The answer to your question depends on whether or not you empasize security over performance and potentially how many records we are talking about. You can create a secure solution that won't scale very well by creating the same symmetric key on both servers by using identical values for key_souce and identity_value for the CREATE SYMMETRIC KEY command. All server side encryption in SQL Server is non-deterministic, meaning that the same value encrypted twice with the same key will result in different encrypted values. Therefore, you won't be able to join the data without decrypting it. If the data is decrpted on each server before it's combined, then you will want to add an SSL Certificate directly to the SQL Server to encrypt at the transport level.
Alternatively, you could put the key on only one server and always perform a remote join on the server with the key after encrypting both tables with it. You would still want an SSL certificate on the instance if you require that the result is returned unencrypted.
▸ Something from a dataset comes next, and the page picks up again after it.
Simulation summary

At the transition-state theory on rev-vdW-DF2//r²SCAN+rVV10 (no better than guessing on published processes) level, the initial uptake of tricarbonyl(trimethylenemethane)ruthenium after the inhibitor pyrrole (100 Pa; a full layer wherever it stays) on bare TiN(100) vs. a-SiO2, σ(OH) = 4.1 nm⁻² (p_precursor = 10 Pa) (remark: this method missed its lab check on sticking probabilities; first steps on ideal surfaces, not a film's selectivity; one patch of a glass that a learned potential made; the limits are for a further step that takes 1 s or no time; the reference surface relaxed to a lower form; the slab has a lower form; this approach missed its lab check on selectivity; uptake on SiO2 is rough; uptake on TiN(100) is rough) shows a lower limit of log10 of the uptake rate on TiN(100) over that on SiO2 (150 °C) of -18.3, a lower limit of log10 of the uptake rate on TiN(100) over that on SiO2 (250 °C) of -15.6, a lower limit of log10 of the uptake rate on TiN(100) over that on SiO2 (350 °C) of -13.2, a upper limit of log10 of the uptake rate on TiN(100) over that on SiO2 (150 °C) of -12.4, a upper limit of log10 of the uptake rate on TiN(100) over that on SiO2 (250 °C) of -8.0 and a upper limit of log10 of the uptake rate on TiN(100) over that on SiO2 (350 °C) of -4.8.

Another idea would be to use an Extensible Key Management system, which is a hardware security module that offloads encryption processing and would allow the same key to be used by both systems.
Since server side encryption is non-deterministic, you won't be able to index it. There are two potential solutions to that issue. One is to create a hash on part of the original data and index that to help improve performance and the other would be to use an deterministic method for encryption that is either external or encapsulated in a CLR that is installed on both systems. Be careful with hashes because they are deterministic and can be reproduced easily, so avoid hashing the entire value. If anyone can use the CLR or external encryption who is not authorized, then it's possible that a hash table can be created by running all possible values through the system and then it can be joined back to the original data.
To encrypt in SQL Server, you will also need to use varbinary columns instead of numerics.